_Exercise_: According to the conference announcement, in what year did Amy Richlin move to USC?
*** Opening of Excerpt provided ***
On Outgroups and Muted Groups: A Conference in Honor of Amy Richlin

Published: August 25, 2021
April 1st-2nd, 2022 | Meyer and Renee Luskin Conference Center

Sadly for us, Amy Richlin will be retiring at the end of the coming academic year. We look forward to celebrating her pathbreaking career and reuniting with her many UCLA students at this conference in her honor.

Professor Richlin writes:

As I look towards retirement in June 2022 after 45 years of teaching, I am honored by the department’s decision to hold a conference for me. Its theme, “On Outgroups and Muted Groups,” comes from the self-description on my UCLA webpage, and well describes the work that has occupied me for all these years of writing history from below. I began from the study of Roman satire which led me, to my surprise, into the then brand-new field of the history of sexuality and made me into an outspoken feminist. I was lucky enough to begin this work in the heyday of Second Wave feminism, and, thanks to the supportive network of the Women’s Classical Caucus and the quadrennial “Feminism and Classics” conferences, I had a lot of people to talk to. After jobs at Rutgers, Dartmouth, and Lehigh, I moved to USC in 1989, teaching jointly in Classics and Gender Studies, which meant that my Classics students read a lot of feminist theory and my Gender Studies students learned a lot about antiquity. At UCLA, from 2005 onwards, I have taught graduate seminars in “Roman History and the Theory of History,” satire, comedy, epistolography, ancient sexuality, and Roman women’s history, with undergraduate courses to match, while serving from 2011 onwards as director of the post-bacc program. All of this goes to explain why I wanted my dear students to be the speakers at this final conference, for in teaching them I have learned a great deal. They will be returning from where their far-flung jobs have taken them, to speak here on history, comedy, satire, and gender, and tell me something new, as they always do.
*** Close of Excerpt provided ***
*** Opening of Data under study ***
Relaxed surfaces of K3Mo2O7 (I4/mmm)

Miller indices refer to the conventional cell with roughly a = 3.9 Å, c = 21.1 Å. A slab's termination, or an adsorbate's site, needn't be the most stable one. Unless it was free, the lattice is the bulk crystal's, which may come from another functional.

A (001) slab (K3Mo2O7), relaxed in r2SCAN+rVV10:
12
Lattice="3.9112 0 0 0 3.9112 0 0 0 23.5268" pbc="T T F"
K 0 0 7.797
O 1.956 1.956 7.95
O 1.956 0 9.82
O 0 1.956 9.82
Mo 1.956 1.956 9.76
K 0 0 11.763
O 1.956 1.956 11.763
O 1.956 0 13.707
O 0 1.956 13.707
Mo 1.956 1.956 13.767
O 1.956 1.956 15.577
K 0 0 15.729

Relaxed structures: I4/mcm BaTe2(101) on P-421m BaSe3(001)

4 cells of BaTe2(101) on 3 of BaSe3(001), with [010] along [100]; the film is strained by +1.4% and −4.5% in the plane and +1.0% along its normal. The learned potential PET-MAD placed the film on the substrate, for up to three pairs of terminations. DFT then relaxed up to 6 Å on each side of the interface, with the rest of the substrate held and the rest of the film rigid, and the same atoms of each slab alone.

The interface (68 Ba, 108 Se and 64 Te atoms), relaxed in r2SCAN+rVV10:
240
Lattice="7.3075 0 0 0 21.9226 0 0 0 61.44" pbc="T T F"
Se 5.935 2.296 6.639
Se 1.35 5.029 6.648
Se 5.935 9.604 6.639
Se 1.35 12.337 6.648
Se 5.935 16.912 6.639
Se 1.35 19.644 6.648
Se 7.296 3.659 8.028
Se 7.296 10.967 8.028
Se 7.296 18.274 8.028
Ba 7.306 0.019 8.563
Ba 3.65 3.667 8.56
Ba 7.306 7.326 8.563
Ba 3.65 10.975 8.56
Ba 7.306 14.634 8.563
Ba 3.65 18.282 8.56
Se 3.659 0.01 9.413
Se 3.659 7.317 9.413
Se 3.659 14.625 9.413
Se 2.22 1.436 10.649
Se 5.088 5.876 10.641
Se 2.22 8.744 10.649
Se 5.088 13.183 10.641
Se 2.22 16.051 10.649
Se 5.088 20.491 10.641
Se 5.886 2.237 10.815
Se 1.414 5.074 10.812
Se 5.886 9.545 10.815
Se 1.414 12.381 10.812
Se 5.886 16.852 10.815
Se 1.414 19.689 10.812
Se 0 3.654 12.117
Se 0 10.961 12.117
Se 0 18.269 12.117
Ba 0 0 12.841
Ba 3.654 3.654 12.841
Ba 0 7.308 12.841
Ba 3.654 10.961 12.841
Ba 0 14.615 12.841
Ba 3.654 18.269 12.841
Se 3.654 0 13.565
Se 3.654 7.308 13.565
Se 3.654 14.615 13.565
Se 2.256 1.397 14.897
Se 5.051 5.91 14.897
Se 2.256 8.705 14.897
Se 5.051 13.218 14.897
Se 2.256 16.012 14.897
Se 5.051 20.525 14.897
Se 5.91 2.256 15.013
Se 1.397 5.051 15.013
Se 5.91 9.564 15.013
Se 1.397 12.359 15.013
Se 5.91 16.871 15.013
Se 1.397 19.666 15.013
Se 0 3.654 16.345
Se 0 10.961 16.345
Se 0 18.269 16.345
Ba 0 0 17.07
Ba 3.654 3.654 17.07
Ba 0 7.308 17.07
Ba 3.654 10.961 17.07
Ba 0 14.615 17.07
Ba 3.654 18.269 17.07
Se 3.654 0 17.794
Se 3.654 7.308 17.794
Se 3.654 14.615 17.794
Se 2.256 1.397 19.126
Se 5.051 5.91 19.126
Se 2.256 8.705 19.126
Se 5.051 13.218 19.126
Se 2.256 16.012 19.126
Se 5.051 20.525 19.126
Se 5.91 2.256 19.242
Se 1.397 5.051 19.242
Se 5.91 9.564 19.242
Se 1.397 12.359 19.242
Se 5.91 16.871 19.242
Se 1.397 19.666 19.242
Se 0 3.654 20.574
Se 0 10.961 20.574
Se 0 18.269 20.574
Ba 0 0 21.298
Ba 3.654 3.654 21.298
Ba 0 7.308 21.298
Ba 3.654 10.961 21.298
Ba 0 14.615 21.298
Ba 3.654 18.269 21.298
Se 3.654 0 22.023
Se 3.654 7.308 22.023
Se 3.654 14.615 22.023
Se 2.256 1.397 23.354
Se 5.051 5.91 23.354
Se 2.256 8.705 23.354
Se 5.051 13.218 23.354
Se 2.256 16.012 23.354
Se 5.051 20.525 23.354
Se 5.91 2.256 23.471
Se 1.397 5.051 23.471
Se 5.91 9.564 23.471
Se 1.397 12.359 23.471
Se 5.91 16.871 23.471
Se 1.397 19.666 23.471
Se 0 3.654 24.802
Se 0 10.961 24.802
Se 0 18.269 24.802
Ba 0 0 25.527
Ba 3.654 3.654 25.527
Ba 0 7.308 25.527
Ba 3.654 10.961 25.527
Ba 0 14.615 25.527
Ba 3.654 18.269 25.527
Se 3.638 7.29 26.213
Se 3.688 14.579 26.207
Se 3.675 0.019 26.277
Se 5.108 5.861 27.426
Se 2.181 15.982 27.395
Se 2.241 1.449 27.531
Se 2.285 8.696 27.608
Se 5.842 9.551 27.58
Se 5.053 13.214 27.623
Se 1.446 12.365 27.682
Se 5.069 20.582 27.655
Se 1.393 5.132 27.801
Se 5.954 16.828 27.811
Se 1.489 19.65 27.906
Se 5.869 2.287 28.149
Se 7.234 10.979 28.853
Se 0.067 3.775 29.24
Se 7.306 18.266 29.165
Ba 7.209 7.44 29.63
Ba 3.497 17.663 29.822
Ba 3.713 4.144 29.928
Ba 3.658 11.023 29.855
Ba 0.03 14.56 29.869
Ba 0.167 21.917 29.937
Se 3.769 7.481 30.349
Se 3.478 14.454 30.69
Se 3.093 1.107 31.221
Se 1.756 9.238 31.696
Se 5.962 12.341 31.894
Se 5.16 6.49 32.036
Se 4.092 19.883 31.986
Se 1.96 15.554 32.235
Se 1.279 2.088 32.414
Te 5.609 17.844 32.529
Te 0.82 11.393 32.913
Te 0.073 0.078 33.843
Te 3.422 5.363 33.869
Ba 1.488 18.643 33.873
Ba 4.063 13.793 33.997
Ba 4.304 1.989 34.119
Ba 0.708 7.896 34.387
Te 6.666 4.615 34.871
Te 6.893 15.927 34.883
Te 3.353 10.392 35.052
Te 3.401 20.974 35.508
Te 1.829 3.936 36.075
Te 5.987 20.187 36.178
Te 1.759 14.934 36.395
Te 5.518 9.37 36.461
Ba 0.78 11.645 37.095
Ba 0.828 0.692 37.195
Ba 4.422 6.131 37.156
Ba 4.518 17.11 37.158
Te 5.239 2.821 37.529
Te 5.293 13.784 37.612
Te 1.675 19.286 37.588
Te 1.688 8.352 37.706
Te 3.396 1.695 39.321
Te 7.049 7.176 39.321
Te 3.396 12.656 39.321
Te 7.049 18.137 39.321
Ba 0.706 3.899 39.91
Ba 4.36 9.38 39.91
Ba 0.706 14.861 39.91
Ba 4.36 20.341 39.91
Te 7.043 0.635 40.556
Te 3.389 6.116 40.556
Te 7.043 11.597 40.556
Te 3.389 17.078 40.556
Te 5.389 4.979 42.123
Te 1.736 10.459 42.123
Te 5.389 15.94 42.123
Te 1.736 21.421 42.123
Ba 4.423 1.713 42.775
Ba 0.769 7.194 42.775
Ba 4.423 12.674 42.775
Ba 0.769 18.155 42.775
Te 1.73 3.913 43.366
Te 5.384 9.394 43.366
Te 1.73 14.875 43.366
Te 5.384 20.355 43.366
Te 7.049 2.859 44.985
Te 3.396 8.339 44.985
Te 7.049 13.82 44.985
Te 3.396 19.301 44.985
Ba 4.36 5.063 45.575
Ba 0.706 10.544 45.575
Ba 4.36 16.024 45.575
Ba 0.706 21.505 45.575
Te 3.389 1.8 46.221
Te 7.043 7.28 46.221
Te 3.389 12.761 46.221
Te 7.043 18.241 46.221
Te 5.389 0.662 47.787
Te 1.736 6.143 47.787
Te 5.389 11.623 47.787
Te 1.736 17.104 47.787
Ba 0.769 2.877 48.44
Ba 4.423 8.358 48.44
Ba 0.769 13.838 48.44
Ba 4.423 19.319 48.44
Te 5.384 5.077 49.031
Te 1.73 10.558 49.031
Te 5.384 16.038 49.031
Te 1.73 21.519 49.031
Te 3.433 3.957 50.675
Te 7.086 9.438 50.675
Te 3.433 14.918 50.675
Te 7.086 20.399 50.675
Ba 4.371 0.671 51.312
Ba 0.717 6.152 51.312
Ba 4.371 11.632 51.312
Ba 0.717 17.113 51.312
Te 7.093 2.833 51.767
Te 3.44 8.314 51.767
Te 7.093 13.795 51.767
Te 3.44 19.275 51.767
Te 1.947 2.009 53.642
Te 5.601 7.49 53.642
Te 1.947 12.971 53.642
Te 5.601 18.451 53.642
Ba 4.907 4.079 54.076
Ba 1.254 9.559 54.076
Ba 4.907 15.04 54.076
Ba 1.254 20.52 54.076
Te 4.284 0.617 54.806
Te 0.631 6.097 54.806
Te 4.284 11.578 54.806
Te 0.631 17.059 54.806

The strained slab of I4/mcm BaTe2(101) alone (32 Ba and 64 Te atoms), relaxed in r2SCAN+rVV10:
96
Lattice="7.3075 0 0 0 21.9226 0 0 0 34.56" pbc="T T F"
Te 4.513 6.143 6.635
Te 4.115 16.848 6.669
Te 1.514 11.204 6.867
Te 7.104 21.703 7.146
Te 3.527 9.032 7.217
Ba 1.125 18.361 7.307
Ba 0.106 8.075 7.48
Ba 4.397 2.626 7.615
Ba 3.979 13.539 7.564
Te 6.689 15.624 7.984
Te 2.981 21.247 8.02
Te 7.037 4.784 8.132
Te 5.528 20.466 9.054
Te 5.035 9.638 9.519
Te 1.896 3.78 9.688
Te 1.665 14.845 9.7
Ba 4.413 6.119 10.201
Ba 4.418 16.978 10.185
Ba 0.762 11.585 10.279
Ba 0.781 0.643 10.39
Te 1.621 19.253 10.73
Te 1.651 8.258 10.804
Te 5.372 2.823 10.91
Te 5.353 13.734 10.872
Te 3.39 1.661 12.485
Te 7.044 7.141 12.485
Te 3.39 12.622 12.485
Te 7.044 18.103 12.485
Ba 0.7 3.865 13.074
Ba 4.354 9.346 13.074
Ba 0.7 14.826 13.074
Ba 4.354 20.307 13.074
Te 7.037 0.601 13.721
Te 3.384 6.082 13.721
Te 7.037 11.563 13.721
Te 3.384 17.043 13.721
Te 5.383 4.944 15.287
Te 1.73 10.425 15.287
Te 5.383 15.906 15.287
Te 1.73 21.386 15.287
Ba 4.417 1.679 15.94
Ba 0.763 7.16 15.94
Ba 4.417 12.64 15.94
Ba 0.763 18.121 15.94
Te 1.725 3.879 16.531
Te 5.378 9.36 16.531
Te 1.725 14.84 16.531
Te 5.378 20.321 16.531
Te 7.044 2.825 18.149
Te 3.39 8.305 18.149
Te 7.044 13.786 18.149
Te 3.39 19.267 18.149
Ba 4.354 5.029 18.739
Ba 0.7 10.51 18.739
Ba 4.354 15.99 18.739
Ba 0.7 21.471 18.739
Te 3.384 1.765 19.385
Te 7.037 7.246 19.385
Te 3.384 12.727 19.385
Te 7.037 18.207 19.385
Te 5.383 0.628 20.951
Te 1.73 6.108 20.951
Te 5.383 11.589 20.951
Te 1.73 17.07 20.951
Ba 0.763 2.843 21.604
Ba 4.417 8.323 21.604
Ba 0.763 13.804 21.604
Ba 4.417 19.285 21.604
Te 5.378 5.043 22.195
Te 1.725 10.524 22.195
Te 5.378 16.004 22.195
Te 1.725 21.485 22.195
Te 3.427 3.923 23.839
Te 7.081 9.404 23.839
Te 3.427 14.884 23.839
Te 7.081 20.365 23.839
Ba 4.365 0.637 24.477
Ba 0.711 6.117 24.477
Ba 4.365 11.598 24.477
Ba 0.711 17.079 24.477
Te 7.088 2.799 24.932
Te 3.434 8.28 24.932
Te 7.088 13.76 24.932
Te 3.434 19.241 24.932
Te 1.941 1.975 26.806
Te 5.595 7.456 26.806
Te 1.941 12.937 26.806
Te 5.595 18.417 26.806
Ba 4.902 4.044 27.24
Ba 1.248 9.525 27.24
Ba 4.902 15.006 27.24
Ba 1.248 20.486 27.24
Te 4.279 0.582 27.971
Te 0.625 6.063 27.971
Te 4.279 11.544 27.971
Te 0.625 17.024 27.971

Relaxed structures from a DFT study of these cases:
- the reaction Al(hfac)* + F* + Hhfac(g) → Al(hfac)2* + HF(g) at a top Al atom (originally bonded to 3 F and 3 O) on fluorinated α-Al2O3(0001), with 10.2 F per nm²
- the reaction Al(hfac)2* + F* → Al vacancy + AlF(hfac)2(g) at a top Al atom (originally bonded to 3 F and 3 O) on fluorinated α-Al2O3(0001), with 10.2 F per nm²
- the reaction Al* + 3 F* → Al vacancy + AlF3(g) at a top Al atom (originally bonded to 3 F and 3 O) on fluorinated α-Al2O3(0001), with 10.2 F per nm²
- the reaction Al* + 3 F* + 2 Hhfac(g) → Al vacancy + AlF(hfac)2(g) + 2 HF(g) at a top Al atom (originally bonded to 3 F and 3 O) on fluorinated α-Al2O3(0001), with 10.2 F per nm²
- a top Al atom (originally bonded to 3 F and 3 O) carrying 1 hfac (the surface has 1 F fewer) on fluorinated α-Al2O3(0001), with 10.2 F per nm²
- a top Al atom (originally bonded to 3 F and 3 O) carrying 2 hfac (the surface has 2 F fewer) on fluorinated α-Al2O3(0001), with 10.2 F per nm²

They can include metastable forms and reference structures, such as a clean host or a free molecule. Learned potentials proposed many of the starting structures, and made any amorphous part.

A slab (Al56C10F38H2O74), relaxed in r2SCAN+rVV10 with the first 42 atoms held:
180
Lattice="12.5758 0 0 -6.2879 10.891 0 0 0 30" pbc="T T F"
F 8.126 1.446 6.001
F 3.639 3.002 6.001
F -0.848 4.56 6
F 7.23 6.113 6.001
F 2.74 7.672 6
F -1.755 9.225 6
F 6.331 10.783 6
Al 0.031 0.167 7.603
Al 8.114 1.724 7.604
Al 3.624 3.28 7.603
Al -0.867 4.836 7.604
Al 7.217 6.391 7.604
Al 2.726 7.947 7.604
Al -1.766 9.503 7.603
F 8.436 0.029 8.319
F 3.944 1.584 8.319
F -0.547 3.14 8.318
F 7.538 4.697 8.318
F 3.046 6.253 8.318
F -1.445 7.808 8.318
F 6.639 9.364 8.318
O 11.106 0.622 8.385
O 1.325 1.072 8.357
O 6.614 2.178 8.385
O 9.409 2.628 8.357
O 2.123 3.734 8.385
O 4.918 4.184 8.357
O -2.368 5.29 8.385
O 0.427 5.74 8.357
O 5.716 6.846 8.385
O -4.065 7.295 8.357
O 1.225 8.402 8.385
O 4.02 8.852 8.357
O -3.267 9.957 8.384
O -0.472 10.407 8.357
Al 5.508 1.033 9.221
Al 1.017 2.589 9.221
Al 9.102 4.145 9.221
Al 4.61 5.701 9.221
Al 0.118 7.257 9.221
*** Close of Data under study ***
_Written reply_: She moved to USC in 1989.